On 02/01/11 09:53, Blue Swirl wrote:
Based upon this, it would seem that the Solaris kernel allocates a stack for saving state when a trap is called with a base of 0xf0240000, but for some reason we are stacking to a point where we go beyond the memory region allocated for it. I suspect that this is a side effect of a property/device not being setup correctly, but I'm not yet sure what it is. Anyhow, I thought I'd post the results of my investigations so far in case anyone else has any ideas as to what could cause this.
The kernel stack is overflown. Perhaps some recursive loop (iterating device tree, since this doesn't happen on real hardware?) never exits, or maybe OpenBIOS consumes kernel stack much more than OBP.

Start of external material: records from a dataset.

Q: What does DFT-r2SCAN give for orthorhombic ordered TaAs0.5P0.5 in #44 (1 + 1 superlattice)?
A: The E_f is -0.81 eV per atom.

Task: estimate the r2SCAN+D3(BJ) result for rhombohedral InBiSe2 in #166.
Answer: cell volume per atom 27.9 Å^3/atom

Q: What does LAK give for V6MoFe in Pm-3?
A: The density of states within about 0.4 eV of the Fermi energy is 0.992 states/eV per atom.

Q: What does DFT-r2SCAN give for MnFePt2Ni4 in P-4m2 (2 + 2 superlattice)?
A: The cell volume per atom is 12.5 Å^3/atom.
[DFT-PBEsol] fcc Cu bicrystal with an asymmetric 52.2° Σ75 boundary (3 -4 0)∥(2 -11 10) and interstitial H at the boundary, MLIP stability rank 18/151 (rank 1 most stable), solute coverage 1.04 atoms/nm² (remark: not checked against measurements; may depend on the cell's size): solute segregation energy with respect to the most stable solute site in bulk Cu (negative for attraction) = -0.12 eV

Calculated properties

PBEsol predicts that Ga1 Pt1 Ti4 (space group I422, tetragonal) ((110) biaxial strain, ε = +0.8%) has a density of states within about 0.2 eV of the Fermi level of 1.291 states/eV per atom, an energy relative to the unstrained cell of 0.620 meV/atom and a mean in-plane stress, positive in tension of 0.849 GPa.
HSEsol predicts that Hf1 La2 Ni1 O6 (space group R3̄, rhombohedral) (remark: not the ground state) has a magnetic moment of 0.20 μB/atom.
r2SCAN+SOC predicts that In7 Pb5 (space group Pmm2, orthorhombic) has a volume of 28.6 Å³/atom.
r²SCAN gives LuScCu2O2Se2 (space group P4mm) (-4.5% uniaxial strain along [110], other dimensions held) a hole mass (harmonic mean over directions) of 0.583 m_e, a median energy of the optical transitions of 5.706 eV, an energy relative to the unstrained cell of 20.90 meV/atom and a uniaxial stress, positive in tension of -9.993 GPa.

Simulation summary

1. KBiSTe (R3m): DD-PBE0 theoretical band gap 2.06 eV
2. Sc2InGaO6 (P-3m1): QSGW theoretical band gap 4.95 eV
3. TiVNi (I4mm), on the lattice of TiNbNi: r2SCAN theoretical band gap 0.00 eV
4. CsYHgBr6 (P312), at 1 GPa: evGW0@r²SCAN theoretical band gap 4.34 eV
5. NiCu4 (C2/m): HSE06 theoretical band gap 0.00 eV; vs measured: Cu0.8Ni0.2 (alloy): band gap = 0 eV (metallic, no gap)
6. Sc2NbPt6Ni3 (C2/m): vdW-DF-cx theoretical band gap 0.00 eV
7. TiRhAs (F-43m): AM05 theoretical band gap 0.79 eV
8. Mg5Pt3 (Cmmm): HISS (remark: doubtful: it relaxed to a cell whose proportions differ from the given one's by over 8%) theoretical band gap 0.00 eV
9. W3Mo3SnGe (R3): LDA+SOC theoretical band gap 0.00 eV
10. Pb3Sn2S4Se (R3m): HISS theoretical band gap 0.49 eV
11. VIr5 (P4/mmm): HSE06 theoretical band gap 0.00 eV
12. BaSrCdCl6 (Imm2): r2SCAN theoretical band gap 3.43 eV
13. PdPt7In4 (P-1): HSE06 theoretical band gap 0.00 eV
14. In3BN3P (P3m1), -2% biaxial strain in the (11-20) plane: optB88-vdW theoretical band gap 0.00 eV
15. Mo8NbW (P-1), on the lattice of Mo8CrW: PBEsol theoretical band gap 0.00 eV
16. GaAl3N4 (P3m1), +2.4% uniaxial strain along [0001]: HSE06 theoretical band gap 4.45 eV; vs measured: GaAl3N4 (alloy, P63mc): band gap = 5.2 eV (film, doped, 295 K, photoluminescence)
17. BaO (F-43m): HSE06 theoretical band gap 3.55 eV; vs measured: BaO (rocksalt, Fm-3m): band gap = 4.0 eV
18. Zr3Pd (Pm-3n): HSE12s+SOC theoretical band gap 0.00 eV
19. Be2Mg2STe3 (Pmm2): HISS theoretical band gap 2.66 eV
20. Sc4In2C (I4/mmm), on the lattice of Sc4In2O: HSE06 theoretical band gap 0.00 eV
21. Sn2HfGeN4 (Cm), +3% uniaxial strain along [010], other dimensions held: RS-DDH theoretical band gap 1.96 eV
22. InAl2As3 (Imm2), -1.2% biaxial strain in the (001) plane: HSE06 theoretical band gap 1.96 eV
23. rock salt ZnO (Fm-3m): HSE06 theoretical band gap 2.71 eV; vs measured: ZnO (phase not stated): band gap = 3.37 eV (intrinsic ZnO)
24. ScBr2I (C2/m): HSE06 theoretical band gap 0.63 eV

Formula; Space group; Theory; Result
intermetallic BaIn2Bi; Cmcm, #63; r²SCAN+rVV10, harmonic; "lowest zone-center optical phonon frequency from r2SCAN (imaginary modes shown as negative) -8 cm-1; r2SCAN wavenumber of the highest optical mode at Γ excluding the non-analytical term 144 cm-1; DFT (r2SCAN) frequency of the lowest-lying period-doubling lattice mode (imaginary taken as negative) -13 cm-1; r²SCAN minimum phonon frequency (negative if imaginary, otherwise set to 0) -13 cm-1; phonon cutoff frequency from r2SCAN 145 cm-1"
Li2NiMnTi2O8; C2/m, #12; r²SCAN+U; mass loss as O2 in the first decomposition step 3.2 %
{"compound": "NbRuIrCo", "space_group": "Pmmm", "system": "(001) in-plane biaxial strain of +1.6%", "method": "r²SCAN", "lowest optical phonon frequency at Γ (imaginary shown as negative) [1/cm]": 134.7}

Q: What does DFT-r2SCAN give for LiMnCo4Si2 (space group I41/amd)?
A: The formation energy from the elements is -0.4 eV per atom.

Q: What does DFT-r2SCAN give for LiNaCO3 (space group P1)?
A: The formation energy from the elements is -2.0 eV per atom.

Q: What does r2SCAN+U give for MnSrF5 (space group C2/c)?
A: The formation energy from the elements is -3.4 eV per atom.

Task: estimate the DFT-r2SCAN result for Cr5CsSe8 (space group Immm).
Answer: formation energy from the elements -0.9 eV per atom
Computed values

Crystal  Space group  System  Method  Remark  Result  experiment
ordered Na0.5K0.5Cl  R-3m  -  PBE  -  lowest optical phonon at the zone centre (negative if imaginary) 103.0 cm⁻¹; mean electronic relative permittivity 2.392; long-wavelength refractive index (mean over directions) 1.547; birefringence (extraordinary less ordinary index) 0.003  -
MnNi2  I4/mmm  -  PBEsol  not the ground state  volume 10 Å³ per atom  -
Ta3W2Pt5  P4/mmm  -2.25% biaxial strain in the (001) plane  PBE+rVV10L  -  volume 16 Å³ per atom  -
MoSi2C3  Imm2  -2.25% uniaxial strain along [100]  PBE  -  longest distance from Si to its first shell of neighbours 1.901 Å; mean transverse strain 0.454 %  -
Al7As4Sb3  R3m  +1% biaxial strain in the (0001) plane  PET-OMAD-S (machine-learned potential)  -  volume 26 Å³ per atom  -
LaScAl2O6  Fm-3m  -  GW (G0W0@PBE)  -  calculated band gap 3.3 eV  -
KBa4Sb3O  I4/mcm  -2.25% biaxial strain in the (010) plane  r2SCAN  -  lattice constant a 8.880 Å; lattice constant c 16.31 Å; density 5.012 g/cm³; mean distance to the nearest neighbour 2.848 Å; shortest distance from K to its first shell of neighbours 3.540 Å; longest distance from K to its first shell of neighbours 3.594 Å  unstrained KBa4Sb3O (I4/mcm): a = 8.824, c = 16.594 Å
ilmenite-type ZnTiO3  R-3  -  r2SCAN  -  volume 10 Å³ per atom  -
HfTi5C3N3  Cm  -  PBEsol  -  density of states within about 0.4 eV of the Fermi level 0.299 states/eV per atom  -
HfWO5  Pm  -  AM05  -  mean electron mass 0.69 electron masses  -
ordered Ta0.5Nb0.5As0.5P0.5  Imm2  -1% biaxial strain in the (001) plane  PET-MAD-S 1.6 (machine-learned potential)  -  volume 16 Å³ per atom  -
ordered Sn0.5Si0.5O2  P2  -  HSE06@PBE  -  calculated band gap 4.1 eV  -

Yeah, that's the conclusion I came to although I'm not really familiar with the overall Solaris boot process to figure out what should happen as opposed to what does happen.
Idly adding a few breakpoints in obp_fortheval_v2(), a couple of interesting things stand out:
Breakpoint 1, obp_fortheval_v2 (str=0x11a268 "h# f800.0000 rmap@ swap ! ", arg0=1247220, arg1=0, arg2=0, arg3=0, arg4=0) at ../arch/sparc32/romvec.c:428
Firstly, we don't do full region/segment mapping in OpenBIOS (we only have 1 level PTEs) but I'm not sure this is relevant here.
Secondly, the majority of the calls to obp_devopen() pass an argument string like this "/iommu@0,10000000/sbus@0,10001000/espdma@5,8400000/esp@5,8800000/sd@2,0:d". However, towards the end it changes over to this: "/iommu@0,10000000/sbus@0,10001000/espdma@5,8400000/esp@5,8800000/sd@2,0:b". Maybe the kernel can't find something in the d slice and so switches to the b slice as a backup, at which point it runs out of stack space as this isn't supposed to happen?
ATB,
Mark.